§ Task details
Answer these from the text on the Langham Street court proceedings:
1. Under Section 25(3)(b), copies of what must have been given to relevant landlords?
2. What is the date of the notice served by Mark Willingale?
3. What purchase price was proposed for the freehold?

The court may, on the application of the nominee purchaser, make an order determining the terms on which he is to acquire, in accordance with the proposals contained in the initial notice, such interests and rights as are specified in it under section 13.”

    1. Section 25(2) provides that the terms to be determined by the court under sub-section (1) shall include terms providing for the leasing back of flats or other units contained in the specified premises where section 36 and Part II of Schedule 9 make this mandatory. Section 25(3) provides that the court shall not make an order under subsection (1) where the reversioner has failed to give a counter notice unless it is satisfied (a) that the participating tenants were on the relevant date entitled to exercise the right of collective enfranchisement of the specified premises, and (b) that copies of the initial notice were given to relevant landlords as required by Part II of Schedule 3.
    2. In the present proceedings, the respondents, Globalgrange Limited, were the landlord and freeholder of 29 Langham Street, London W1. The premises were divided into flats. By a notice dated 29th July 1998, the applicant, Mark Willingale, as nominee tenant on behalf of himself and four other qualifying tenants, served on the respondents and a company that was an intermediate landlord of one of the flats an initial notice under section 13 of the 1993 Act. The notice proposed to acquire the freehold of the premises with some rights of drainage and so forth. The notice specified some other leasehold interests which it was proposed to acquire. The proposed purchase price of the freehold was £7,000 with smaller additional amounts for the leasehold interests. The date specified for giving a counter notice under section 21 of the 1993 Act was 13th October 1998.

§ Recorded information
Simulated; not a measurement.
{"formula": "Ni3SnS4", "space_group": "C2", "property": "relaxed structure and formation energy", "method": {"name": "r²SCAN", "program": "dft", "known_error": "On magnetic metals in our tests, it missed measured formation enthalpies by 0.08 eV per atom and volumes by 2% on average. Its competing phases and elements may have used one too. Put on one zero, their energies agreed within 0.13 meV per atom in nine of ten, but about one magnetic run in fifty ended in another state."}, "notes": ["A learned potential took the relaxation's first steps, and DFT finished it. No distortion of lower symmetry was looked for, except any that an order of spins or orbitals brings, so the crystal may be unstable against one.", "The values with spin–orbit coupling rest on a further run, with no atom moved and the spins started along c. All the others leave it out.", "The hull is built from a list of measured and predicted phases of these elements, in the same method. Most of those were relaxed by a learned potential and then loosely by DFT, which in a few left the potential's cell as it was.", "In our tests the cohesive energies of 22 transition metals missed by 0.4 eV per atom on average, and a compound carries its elements' errors in proportion.", "A label such as Ni1 counts that element's sites, in the structure's order.", "Our list of phases has no other structure of this formula, so none was compared."], "caution": "Some of these results are doubtful; see the notes after them.", "structure": {"cell": {"a": 11.624, "b": 5.326, "c": 5.236, "beta": 116.05}, "sites": [["Ni", "2a", 0, 0, 0], ["Ni", "4c", 0.2389, 0.0097, 0.7422], ["Sn", "2b", 0, 0.5023, 0.5], ["S", "4c", 0.135, 0.7664, 0.9124], ["S", "4c", 0.1358, 0.2397, 0.3514]], "relaxed_in": "r²SCAN", "before_relaxation": {"source": "a calculated one from the Open Quantum Materials Database", "space_group": "I-42m", "cell": {"a": 5.285, "c": 10.406}, "sites": [["Ni", "2a", 0, 0, 0], ["Ni", "4d", 0, 0.5, 0.25], ["Sn", "2b", 0, 0, 0.5], ["S", "8i", 0.2219, 0.2219, 0.1392]]}}, "values": {"formation_energy_eV_per_atom": -0.394, "energy_above_hull_meV_per_atom": 92, "cohesive_energy_eV_per_atom": 4.02, "band_gap_eV": 0.0, "states_at_fermi_level_per_eV_per_atom": 0.19, "unenhanced_sommerfeld_coefficient_mJ_per_K2_per_mol_of_atoms": 0.44, "density_g_per_cm3": 4.82, "volume_Å3_per_atom": 18.2, "magnetic_order": "antiferromagnetic", "kind_of_order_is_decided_in_this_method": false, "net_moment_μB_per_formula_unit": 0.0, "formation_energy_with_spin_orbit_eV_per_atom": -0.393, "band_gap_with_spin_orbit_eV": 0.0, "states_at_fermi_level_with_spin_orbit_per_eV_per_atom": 0.2, "dimensions_of_bonding": 3, "is_polar": true, "nearest_neighbours_Å": {"Ni–S": 2.2, "Sn–S": 2.48}, "neighbours": {"Ni1": "4 S (2 at 2.20 and 2 at 2.23 Å) [NiS₄ tetrahedron, angles 101 to 118°]", "Ni2": "4 S (1 at 2.21, 2 at 2.23 and 1 at 2.25 Å) [NiS₄ tetrahedron, angles 104 to 122°]", "Sn": "4 S at 2.48 Å [SnS₄ tetrahedron]", "S1": "3 Ni (1 at 2.20, 1 at 2.21 and 1 at 2.23 Å) and 1 Sn at 2.48 Å", "S2": "3 Ni (2 at 2.23 and 1 at 2.25 Å) and 1 Sn at 2.48 Å"}, "shortest_distances_of_other_pairs_Å": {"Ni–Ni": 3.58, "Ni–Sn": 3.62}, "lowest_mixture_of_other_formulas": [{"formula": "NiS", "space_group": "P6_3/mmc", "share_of_atoms": 0.75, "formation_energy_eV_per_atom": -0.486}, {"formula": "SnS", "space_group": "Pnma", "share_of_atoms": 0.25, "formation_energy_eV_per_atom": -0.488, "structure_is_from": "the Materials Project"}], "energy_above_that_mixture_meV_per_atom": 92}, "notes_on_the_results": {"notes": ["The states at the Fermi level are averaged over about 0.1 eV. Its bands overlap so little that this average may be what gives it most of them, so they and the Sommerfeld coefficient are only rough.", "The crystal's relaxation began in space group I-42m with 8 atoms in the primitive cell, and didn't keep that symmetry.", "Through its 4 S, each Ni shares corners with 8 Ni (Ni–S–Ni 109 to 119°) and 4 Sn. Through its 4 S, Sn shares corners with 12 Ni.", "The formation energy is relative to ferromagnetic fcc Ni, grey Sn and orthorhombic S₈.", "The magnetic order is undecided, since the lowest states are too close to rank with confidence. DFT often gives a metal weak moments that the real one lacks, so this one's may not be real.", "Any gap is under 0.05 eV, as the valence and conduction bands touch or nearly do. They are at most 0.01 eV apart.", "With spin–orbit coupling it has no gap, as the valence and conduction bands touch. Without it there is none, as they touch.", "Its bands, in r²SCAN, touch or overlap only slightly, and that functional can close a real gap."]}, "run_times": {"relaxation_and_ground_state": ["The learned potential PET-OMat, first guess at the structure, which DFT may not use (8 atoms): 10 s on 4 vCPUs (AMD EPYC).", "r²SCAN single point, 11 runs (8 atoms): from 11 s (392 k-points, light settings) to 65 s (400 k-points, spin-polarised, light settings) on 4 vCPUs (AMD EPYC), summing to 5.0 min.", "r²SCAN single point, 9 runs: from 19 s (16 atoms, 256 k-points, light settings) to 47 s (16 atoms, 300 k-points, spin-polarised) on 16 vCPUs (AMD EPYC), summing to 4.5 min.", "r²SCAN relaxation (8 atoms, 245 k-points, 5 steps): 16 s on 4 vCPUs (AMD EPYC).", "r²SCAN relaxation, 5 runs (spin-polarised): from 20 s (8 atoms, 600 k-points, 4 steps) to 58 s (16 atoms, 144 k-points, 10 steps) on 16 vCPUs, summing to 2.9 min.", "r²SCAN single point (16 atoms, 256 k-points, spin-polarised, light settings): 2.0 min on 16 vCPUs (AMD EPYC).", "r²SCAN single point with band energies, 3 runs (16 atoms, 300 k-points, spin-polarised): from 47 s (bands at 27 k-points) to 1.9 min (bands at 238 k-points) on 16 vCPUs (AMD EPYC), summing to 3.6 min.", "r²SCAN single point with density of states (16 atoms, 64 k-points, 512-point k-mesh for the density of states, spin-polarised): 72 s on 16 vCPUs (Intel Xeon).", "r²SCAN+SOC single point with density of states (16 atoms, 64 k-points, 512-point k-mesh for the density of states): 7.0 min on 16 vCPUs (Intel Xeon).", "r²SCAN+SOC single point with band energies (16 atoms, 64 k-points, bands at 13 k-points): 2.9 min on 16 vCPUs (AMD EPYC).", "Together these used 6.8 vCPU-hours."]}}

§ Answer box
1. The initial notice
2. 29th July 1998
3. £7,000